# Problem details:
Check every line of the data for the word "Lattice", and copy those that have it.

# Source material:
= = = = =

Ru 1.706 12.283 8.602
Al 4.292 12.283 8.602
Ru 1.703 1.233 10.72
Al 4.291 1.233 10.702
Al 2.567 3.677 10.679
Ru 5.149 3.684 10.708
Al 0.833 6.147 10.683
Ru 3.418 6.146 10.695
Ru 1.709 8.601 10.701
Al 4.297 8.594 10.659
Al 2.572 11.063 10.681
Ru 5.162 11.054 10.695
Al 0.847 13.518 10.685
Ru 3.435 13.517 10.711
Ru 5.165 0.001 12.823
Al 0.824 2.451 12.845
Ru 3.416 2.46 12.817
Ru 1.695 4.898 12.771
Al 4.265 4.952 12.784
Al 2.55 7.363 12.823
Ru 5.139 7.403 12.777
Al 0.863 9.84 12.814
Ru 3.446 9.796 12.753
Al 4.324 12.249 12.788
Ru 1.722 12.307 12.787
Al 2.582 0.016 12.858
Al 0.868 6.139 14.697
Al 2.593 11.036 14.678
Al 4.265 1.228 14.84
Al 2.449 3.683 14.822
Al 4.253 8.626 14.847
Al 0.984 13.526 14.869
Ru 5.005 3.783 15.005
Ru 3.598 13.395 15.026
Ru 1.675 1.261 15.135
Ru 3.426 6.187 15.094
Ru 1.664 8.59 15.072
Ru 0.048 11.02 15.085
Ti 0.388 3.361 17.232
Ti 2.998 4.914 17.243
Ti 2.913 7.796 17.2
Ti 0.385 9.336 17.221
Ti 0.267 12.253 17.242
Ti 2.871 13.776 17.233
Ti 0.339 0.435 17.254
Ti 2.931 1.957 17.255
Ti 0.311 6.392 17.267
Ti 2.942 10.757 17.266
N 2.043 0.492 18.446
N 4.667 1.931 18.416
N 2.094 3.421 18.418
N 4.684 4.88 18.397
N 2.064 6.364 18.401
N 4.656 7.854 18.399
N 2.064 9.312 18.426
N 4.64 10.79 18.436
N 2.037 12.25 18.378
N 4.601 13.729 18.439
Ti 3.778 0.474 19.629
Ti 1.201 1.951 19.618
Ti 3.81 3.428 19.616
Ti 1.215 4.888 19.609
Ti 3.786 6.374 19.613
Ti 1.203 7.852 19.618
Ti 3.788 9.3 19.616
Ti 1.175 10.795 19.624
Ti 3.75 12.263 19.618
Ti 1.185 13.72 19.632
N 0.324 0.47 20.875
N 2.93 1.953 20.881
N 0.354 3.426 20.882
N 2.94 4.895 20.875
N 0.347 6.37 20.876
N 2.924 7.839 20.877
N 0.329 9.315 20.879
N 2.906 10.784 20.88
N 0.314 12.259 20.881
N 2.9 13.728 20.874
Ti 2.053 0.473 22.138
Ti 4.649 1.95 22.127
Ti 2.07 3.434 22.124
Ti 4.676 4.891 22.137
Ti 2.079 6.358 22.132
Ti 4.638 7.854 22.14
Ti 2.051 9.302 22.139
Ti 4.64 10.78 22.142
Ti 2.039 12.266 22.147
Ti 4.615 13.726 22.14
N 3.759 0.492 23.34
N 1.21 1.932 23.31
N 3.826 3.424 23.317
N 3.786 6.363 23.32
N 1.19 7.842 23.33
N 1.16 13.733 23.338
N 1.217 4.904 23.377
N 3.77 9.301 23.358
N 1.189 10.789 23.354
N 3.742 12.274 23.359
Ti 0.324 0.466 24.5
Ti 2.915 1.988 24.502
Ti 0.383 3.379 24.521
Ti 2.987 4.9 24.514
Ti 0.311 6.397 24.49
Ti 2.868 7.818 24.535
Ti 2.94 10.763 24.488
Ti 0.255 12.241 24.511
Ti 2.865 13.793 24.525
Ti 0.339 9.358 24.556
Ru 1.581 1.155 26.62
Ru 4.829 3.752 26.729
Ru 3.208 6.128 26.672
Ru 1.593 8.558 26.684
Ru 5.006 10.961 26.661
Ru 3.424 13.363 26.75
Al 4.162 1.188 26.916
Al 2.271 3.621 26.887
Al 4.177 8.521 26.909
Al 0.808 13.463 26.934
Al 0.663 6.11 27.078
Al 2.391 11.007 27.06
Al 0.674 2.401 28.898
Ru 3.263 2.416 28.933
Al 2.394 7.308 28.943
Al 0.707 9.785 28.934
Al 2.432 14.696 28.911
Ru 5.013 14.687 28.939
Ru 1.534 4.84 28.969
Al 4.105 4.898 28.968
Ru 4.984 7.351 29.003
Ru 3.291 9.744 28.98
Ru 1.562 12.249 28.986
Al 4.165 12.195 28.972
Ru 1.553 1.185 31.037
Ru 4.993 3.631 31.046
Ru 3.28 13.464 31.049
Al 4.137 1.184 31.055
Al 2.409 3.629 31.072
Al 0.685 6.085 31.076
Ru 3.267 6.093 31.062
Ru 1.547 8.546 31.056
Al 4.132 8.553 31.098
Al 2.424 11 31.074
Ru 5.011 11.002 31.062
Al 0.69 13.471 31.077
Al 0.689 2.41 33.155
Ru 3.275 2.41 33.155
Ru 1.551 4.865 33.155
Al 4.137 4.865 33.155
Al 2.413 7.32 33.155
Ru 4.999 7.32 33.155
Al 0.689 9.775 33.155
Ru 3.275 9.775 33.155
Ru 1.551 12.23 33.155
Al 4.137 12.23 33.155
Al 2.413 14.685 33.155

P -10.296 4.428 10.299
P -13.238 7.364 10.288
P -7.354 7.358 10.304
P -10.302 10.305 10.299
P -4.418 10.298 10.316
P -13.255 13.23 10.292
P -7.364 13.259 10.293
In -8.846 14.749 11.75
In -11.776 5.898 11.773
In -8.822 8.844 11.766
In -11.775 11.779 11.773
In -14.711 14.712 11.774
In -11.771 17.629 11.765
P -10.289 7.362 13.238
P -13.237 10.282 13.249
P -7.342 10.298 13.241
P -16.193 13.23 13.232
P -13.246 16.172 13.24
P -10.286 13.225 13.259
In -8.81 5.921 14.732
In -14.712 11.779 14.712
In -11.78 14.711 14.706
In -14.719 17.63 14.716
P -13.226 13.225 16.2
P -16.282 16.33 16.278
P -10.137 10.15 16.351
In -14.735 14.749 17.642

A periodic cell (In26P27Si, charge -1), relaxed in DD-RSH-CAM:
54
Lattice="-8.8286 0 8.8286 0 8.8286 8.8286 -8.8286 8.8286 0" pbc="T T T"
In -2.896 2.893 0.033
In -0.005 2.914 2.911
In -5.899 2.981 2.931
P -4.417 4.439 4.413
P -7.379 7.367 4.402
P -10.33 10.308 4.402
In -8.798 2.888 5.936
In -2.929 2.981 5.894
In -5.892 5.915 5.879
In -2.883 8.819 5.948
In -8.849 8.853 5.873
P -10.311 7.357 7.343
P -13.251 10.311 7.323
P -7.355 4.43 7.358
P -4.415 7.36 7.374
P -7.363 10.306 7.357
P -10.294 13.292 7.365
In -5.915 2.912 8.822
In -8.831 5.908 8.824
In -5.885 8.848 8.84
In -11.782 8.854 8.803
In -8.835 11.796 8.823
In -11.76 14.752 8.89
Si -8.785 17.564 8.874
P -16.342 10.19 10.14
P -10.248 16.33 10.226
P -10.296 4.434 10.302
P -13.249 7.37 10.279
P -7.352 7.357 10.307
P -10.3 10.304 10.294
P -4.419 10.303 10.328
P -13.264 13.216 10.295
P -7.368 13.284 10.287
In -14.764 8.843 11.72
In -8.887 14.754 11.745
In -11.778 5.915 11.767
In -8.817 8.85 11.774
In -11.782 11.775 11.778
In -14.711 14.696 11.776
In -11.787 17.599 11.78
P -10.284 7.362 13.244
P -7.327 10.303 13.242
P -16.193 13.218 13.227
P -13.247 16.147 13.237
P -13.231 10.262 13.254
P -10.281 13.203 13.27
In -14.707 11.775 14.704
In -11.782 14.694 14.702
In -17.599 14.755 14.731
In -14.702 17.597 14.701
P -13.216 13.205 16.203
P -16.257 16.333 16.244
P -10.115 10.142 16.377
In -14.737 14.757 17.601

O -6.375 7.615 11.147
O -2.743 3.929 11.258
O 2.432 5.404 11.257
O -8.953 6.878 11.257
O -3.777 8.353 11.257
O -1.015 2.25 12.012
O -7.225 5.199 12.011
O -2.05 6.674 12.011
O -8.259 9.623 12.011
O 1.654 2.601 12.161
O -4.555 5.55 12.161
O 0.619 7.024 12.161
O -5.59 9.973 12.161
Te -2.363 2.317 13.383
Te -8.572 5.266 13.383
Te -3.398 6.74 13.383
Te -9.607 9.689 13.383
O -2.721 5.173 14.204
O 2.453 6.647 14.204
O -8.931 8.122 14.204
O -3.756 9.596 14.204
O -0.748 3.292 14.344
O -6.957 6.241 14.344
O -1.783 7.715 14.344
O -7.992 10.665 14.344
Te 0.15 0.58 15.122
Te -6.06 3.529 15.122
Te -0.885 5.003 15.122
Te -7.095 7.953 15.122
O -4.491 3.052 16.35
O 0.684 4.526 16.35
O -10.701 6.001 16.35
O -5.526 7.475 16.35
O -1.922 4.229 16.535
O 3.253 5.703 16.535
O -8.132 7.178 16.535
O -2.957 8.653 16.535
O -2.769 1.387 17.26
O -0.182 2.147 17.33
O -8.979 4.337 17.26
O -6.392 5.096 17.33
O -3.804 5.811 17.26
O -1.217 6.571 17.33
O -10.014 8.76 17.26
O -7.427 9.52 17.33
Te -4.309 2.199 17.986
Te 0.866 3.674 17.986
Te -10.518 5.148 17.986
Te -5.344 6.623 17.986
Te -1.241 0.732 18.167
Te -7.451 3.681 18.167
Te -2.276 5.155 18.167
Te -8.486 8.104 18.167
O -3.244 3.615 18.786
O 1.931 5.09 18.786
O -9.453 6.565 18.786
O -4.279 8.039 18.786
O -5.849 2.913 18.924
O -0.674 4.387 18.924
O -12.059 5.862 18.924
O -6.884 7.336 18.924
O 1.045 2.679 19.626
O -5.165 5.628 19.626
O 0.01 7.103 19.626
O -6.2 10.052 19.626
O -1.523 1.642 19.776
O -7.733 4.591 19.776
O -2.558 6.065 19.776
O -8.768 9.014 19.776
Te -0.37 2.885 20.95
Te -6.579 5.834 20.95
Te -1.405 7.308 20.95
Te -7.614 10.257 20.95
O 0.307 1.317 21.771
O -5.903 4.266 21.771
O -0.728 5.741 21.771
O -6.938 8.69 21.771
O -3.929 2.385 21.911
O 1.246 3.86 21.911
O -10.139 5.334 21.911
O -4.964 6.809 21.911
Te -4.067 4.097 22.689
Te 1.108 5.572 22.689
Te -10.276 7.046 22.689
Te -5.102 8.521 22.689
O -2.498 3.62 23.917
O 2.677 5.094 23.917
O -8.707 6.569 23.917
O -3.533 8.043 23.917
O -5.137 3.325 24.097
O 0.038 4.799 24.097
O -11.346 6.274 24.097
O -6.172 7.748 24.097
O -0.764 1.992 24.854
O 1.815 2.727 24.931
O -6.974 4.941 24.854
O -4.394 5.676 24.931
O -1.799 6.415 24.854
O 0.78 7.151 24.931
O -8.009 9.365 24.854
O -5.429 10.1 24.931
Te -2.324 2.793 25.596
Te 2.851 4.267 25.596
Te -8.534 5.742 25.596
Te -3.359 7.216 25.596
Te 0.761 1.293 25.752
Te -5.449 4.242 25.752
Te -0.274 5.717 25.752
Te -6.484 8.666 25.752
O -1.261 4.208 26.405
O 3.914 5.683 26.405
O -7.47 7.157 26.405
O -2.296 8.632 26.405
O -3.865 3.483 26.533
O 1.31 4.957 26.533
O -10.074 6.432 26.533
O -4.899 7.906 26.533
O -2.057 1.835 27.256
O -8.267 4.784 27.256
O -3.092 6.258 27.256
O -9.302 9.207 27.256
O 0.511 2.159 27.432
O -5.699 5.108 27.432
O -0.524 6.582 27.432
O -6.734 9.532 27.432
Te 1.767 3.08 28.642
Te -4.443 6.03 28.642
Te 0.732 7.504 28.642
Te -5.478 10.453 28.642
O -3.643 4.651 29.469
O 1.532 6.125 29.469
O -9.853 7.6 29.469
O -4.678 9.074 29.469

The interface (24 Al, 48 As, 24 In, 120 O and 48 Te atoms), relaxed in r2SCAN+rVV10:
264
Lattice="4.1398 5.8982 0 -12.4194 5.8982 0 0 0 61.44" pbc="T T F"
As -0.004 1.471 6.91
As -8.284 7.369 6.91
As -4.144 7.369 6.91
As -0.004 7.369 6.91
Al -2.074 2.555 7.653
Al -10.353 8.454 7.653
Al -6.213 8.454 7.653
Al -2.074 8.454 7.653
In 0.002 0.035 9.142
In -8.278 5.933 9.142
In -4.138 5.933 9.142
In 0.002 5.933 9.142
As -6.209 4.321 9.32
As -2.07 4.321 9.32
As 2.07 4.321 9.32
As -6.209 10.22 9.32
As 0 1.577 11.307
As -8.28 7.475 11.307
As -4.14 7.475 11.307
As 0 7.475 11.307
Al -2.07 2.933 11.363
Al -10.35 8.831 11.363
Al -6.21 8.831 11.363
Al -2.07 8.831 11.363
In 0 0 13.405
As -6.21 4.297 13.405
As -2.07 4.297 13.405
As 2.07 4.297 13.405
In -8.28 5.898 13.405
In -4.14 5.898 13.405
In 0 5.898 13.405
As -6.21 10.195 13.405
As 0 1.601 15.475
Al -6.21 2.949 15.475
Al -2.07 2.949 15.475
Al 2.07 2.949 15.475
As -8.28 7.499 15.475
As -4.14 7.499 15.475
As 0 7.499 15.475
Al -6.21 8.847 15.475
In 0 0 17.545
As -6.21 4.297 17.545
As -2.07 4.297 17.545
As 2.07 4.297 17.545
In -8.28 5.898 17.545
In -4.14 5.898 17.545
In 0 5.898 17.545
As -6.21 10.195 17.545
As 0 1.601 19.615
Al -6.21 2.949 19.615
Al -2.07 2.949 19.615
Al 2.07 2.949 19.615
As -8.28 7.499 19.615
As -4.14 7.499 19.615
As 0 7.499 19.615
Al -6.21 8.847 19.615
In 0 0 21.685
As -6.21 4.297 21.685
As -2.07 4.297 21.685
As 2.07 4.297 21.685
In -8.28 5.898 21.685
In -4.14 5.898 21.685
In 0 5.898 21.685
As -6.21 10.195 21.685
As 0 1.601 23.755
Al -6.21 2.949 23.755
Al -2.07 2.949 23.755
Al 2.07 2.949 23.755
As -8.28 7.499 23.755
As -4.14 7.499 23.755
As 0 7.499 23.755
Al -6.21 8.847 23.755
As -2.158 4.245 25.831
As 2.006 4.299 25.806
In -4.176 5.902 25.825
In -0.093 5.856 25.78
In 4.093 5.879 25.804
As -6.229 10.201 25.795
As -6.252 4.289 25.885
In -8.313 5.921 25.852
As -0.085 1.6 27.841
Al -2.213 2.817 27.867
Al 1.958 3.016 27.923
As -0.124 7.342 27.917
As -4.205 7.514 27.941
As -8.353 7.615 27.859
Al -2.111 8.77 27.936
Al -6.268 8.949 27.911
In -3.955 5.546 29.611
In -0.203 5.402 29.7
In 3.948 5.712 29.719
As -6.382 4.554 29.875
In -8.612 6.068 29.923
As -6.314 10.179 29.973
As -2.209 3.764 30.104
As 1.962 4.067 30.12
O -1.145 6.523 31.242
O -0.071 0.836 31.585
O -6.397 3.932 31.606
O -8.282 6.998 31.816
Te -7.782 8.822 32.263
Te -0.035 2.37 32.565
O -6.078 8.385 32.705
Te -0.884 7.412 32.816
Te -6.369 5.555 32.895
O 0.424 6.227 33.631
O -2.224 6.36 33.746
O -11.006 7.755 33.727

Relaxed structures: PtS

Shear strain was applied to PtS between [100] and [001]. The strain is the decrease of the right angle between them, in hundredths of a radian. Only the atoms relaxed in the strained cells.

PtS (P42/m), +0.75% shear strain between [100] and [001], relaxed in HSE06 (VASP):
{"group": "P-1", "cell": {"a": 6.426, "b": 6.426, "c": 6.593, "alpha": 90.43, "beta": 90.0, "gamma": 90.0}, "sites": [["Pt", "1d", 0.5, 0, 0], ["Pt", "1g", 0, 0.5, 0.5], ["Pt", "2i", 0.0006, 0.0006, 0.25], ["Pt", "2i", 0.2551, 0.53, 0.9995], ["Pt", "2i", 0.47, 0.2551, 0.4996], ["S", "2i", 0.1929, 0.3065, 0.7256], ["S", "2i", 0.1946, 0.3079, 0.2724], ["S", "2i", 0.3063, 0.8056, 0.7736], ["S", "2i", 0.3081, 0.8069, 0.2268]]}

PtS (P42/m), +0.75% shear strain between [100] and [001], relaxed in PBEsol (VASP):
{"group": "P-1", "cell": {"a": 6.397, "b": 6.397, "c": 6.572, "alpha": 90.43, "beta": 90.0, "gamma": 90.0}, "sites": [["Pt", "1d", 0.5, 0, 0], ["Pt", "1g", 0, 0.5, 0.5], ["Pt", "2i", 0.0006, 0.0005, 0.25], ["Pt", "2i", 0.2563, 0.5269, 0.9996], ["Pt", "2i", 0.4731, 0.2563, 0.4996], ["S", "2i", 0.1941, 0.3055, 0.7255], ["S", "2i", 0.1958, 0.3069, 0.2724], ["S", "2i", 0.3052, 0.8044, 0.7736], ["S", "2i", 0.3071, 0.8057, 0.2267]]}

PtS (P42/m), +0.75% shear strain between [100] and [001], relaxed in r2SCAN (VASP):
{"group": "P-1", "cell": {"a": 6.451, "b": 6.451, "c": 6.617, "alpha": 90.43, "beta": 90.0, "gamma": 90.0}, "sites": [["Pt", "1d", 0.5, 0, 0], ["Pt", "1g", 0, 0.5, 0.5], ["Pt", "2i", 0.0006, 0.0005, 0.25], ["Pt", "2i", 0.2557, 0.5289, 0.9996], ["Pt", "2i", 0.4711, 0.2557, 0.4997], ["S", "2i", 0.1929, 0.3065, 0.7258], ["S", "2i", 0.1946, 0.3079, 0.2722], ["S", "2i", 0.3063, 0.8057, 0.7733], ["S", "2i", 0.3081, 0.8069, 0.227]]}

PtS (P42/m), +1.5% shear strain between [100] and [001], relaxed in HSE06 (VASP):
{"group": "P-1", "cell": {"a": 6.426, "b": 6.426, "c": 6.593, "alpha": 90.86, "beta": 90.0, "gamma": 90.0}, "sites": [["Pt", "1d", 0.5, 0, 0], ["Pt", "1g", 0, 0.5, 0.5], ["Pt", "2i", 0.0013, 0.0011, 0.25], ["Pt", "2i", 0.2551, 0.53, 0.9991], ["Pt", "2i", 0.47, 0.2551, 0.4993], ["S", "2i", 0.192, 0.3058, 0.7246], ["S", "2i", 0.1955, 0.3086, 0.2714], ["S", "2i", 0.3054, 0.805, 0.7737], ["S", "2i", 0.309, 0.8076, 0.2269]]}

PtS (P42/m), +1.5% shear strain between [100] and [001], relaxed in PBEsol (VASP):
{"group": "P-1", "cell": {"a": 6.397, "b": 6.397, "c": 6.572, "alpha": 90.86, "beta": 90.0, "gamma": 90.0}, "sites": [["Pt", "1d", 0.5, 0, 0], ["Pt", "1g", 0, 0.5, 0.5], ["Pt", "2i", 0.0013, 0.0011, 0.25], ["Pt", "2i", 0.2563, 0.5269, 0.9991], ["Pt", "2i", 0.4731, 0.2563, 0.4993], ["S", "2i", 0.1932, 0.3047, 0.7244], ["S", "2i", 0.1967, 0.3076, 0.2714], ["S", "2i", 0.3043, 0.8037, 0.7738], ["S", "2i", 0.308, 0.8064, 0.2269]]}

PtS (P42/m), +1.5% shear strain between [100] and [001], relaxed in r2SCAN (VASP):
{"group": "P-1", "cell": {"a": 6.451, "b": 6.451, "c": 6.618, "alpha": 90.86, "beta": 90.0, "gamma": 90.0}, "sites": [["Pt", "1d", 0.5, 0, 0], ["Pt", "1g", 0, 0.5, 0.5], ["Pt", "2i", 0.0012, 0.001, 0.25], ["Pt", "2i", 0.2557, 0.5289, 0.9991], ["Pt", "2i", 0.4711, 0.2557, 0.4993], ["S", "2i", 0.192, 0.3058, 0.7248], ["S", "2i", 0.1954, 0.3086, 0.2712], ["S", "2i", 0.3054, 0.805, 0.7734], ["S", "2i", 0.309, 0.8075, 0.2271]]}

PtS (P42/m), +2.25% shear strain between [100] and [001], relaxed in HSE06 (VASP):
{"group": "P-1", "cell": {"a": 6.426, "b": 6.426, "c": 6.594, "alpha": 91.29, "beta": 90.0, "gamma": 90.0}, "sites": [["Pt", "1d", 0.5, 0, 0], ["Pt", "1g", 0, 0.5, 0.5], ["Pt", "2i", 0.0019, 0.0017, 0.25], ["Pt", "2i", 0.255, 0.53, 0.9987], ["Pt", "2i", 0.47, 0.2551, 0.4989], ["S", "2i", 0.1911, 0.305, 0.7235], ["S", "2i", 0.1963, 0.3093, 0.2704], ["S", "2i", 0.3045, 0.8043, 0.7739], ["S", "2i", 0.3099, 0.8082, 0.2271]]}

PtS (P42/m), +2.25% shear strain between [100] and [001], relaxed in PBEsol (VASP):
{"group": "P-1", "cell": {"a": 6.397, "b": 6.397, "c": 6.573, "alpha": 91.29, "beta": 90.0, "gamma": 90.0}, "sites": [["Pt", "1d", 0.5, 0, 0], ["Pt", "1g", 0, 0.5, 0.5], ["Pt", "2i", 0.0019, 0.0017, 0.25], ["Pt", "2i", 0.2562, 0.5269, 0.9987], ["Pt", "2i", 0.4731, 0.2563, 0.4989], ["S", "2i", 0.1923, 0.304, 0.7234], ["S", "2i", 0.1976, 0.3083, 0.2704], ["S", "2i", 0.3034, 0.803, 0.7739], ["S", "2i", 0.309, 0.8071, 0.2271]]}

PtS (P42/m), +2.25% shear strain between [100] and [001], relaxed in r2SCAN (VASP):
{"group": "P-1", "cell": {"a": 6.451, "b": 6.451, "c": 6.618, "alpha": 91.29, "beta": 90.0, "gamma": 90.0}, "sites": [["Pt", "1d", 0.5, 0, 0], ["Pt", "1g", 0, 0.5, 0.5], ["Pt", "2i", 0.0018, 0.0016, 0.25], ["Pt", "2i", 0.2557, 0.5289, 0.9987], ["Pt", "2i", 0.4711, 0.2557, 0.499], ["S", "2i", 0.1911, 0.305, 0.7238], ["S", "2i", 0.1963, 0.3092, 0.2702], ["S", "2i", 0.3045, 0.8044, 0.7736], ["S", "2i", 0.3099, 0.8082, 0.2273]]}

= = = = =

# Exercise solution:
Lattice="-8.8286 0 8.8286 0 8.8286 8.8286 -8.8286 8.8286 0" pbc="T T T"
Lattice="4.1398 5.8982 0 -12.4194 5.8982 0 0 0 61.44" pbc="T T F"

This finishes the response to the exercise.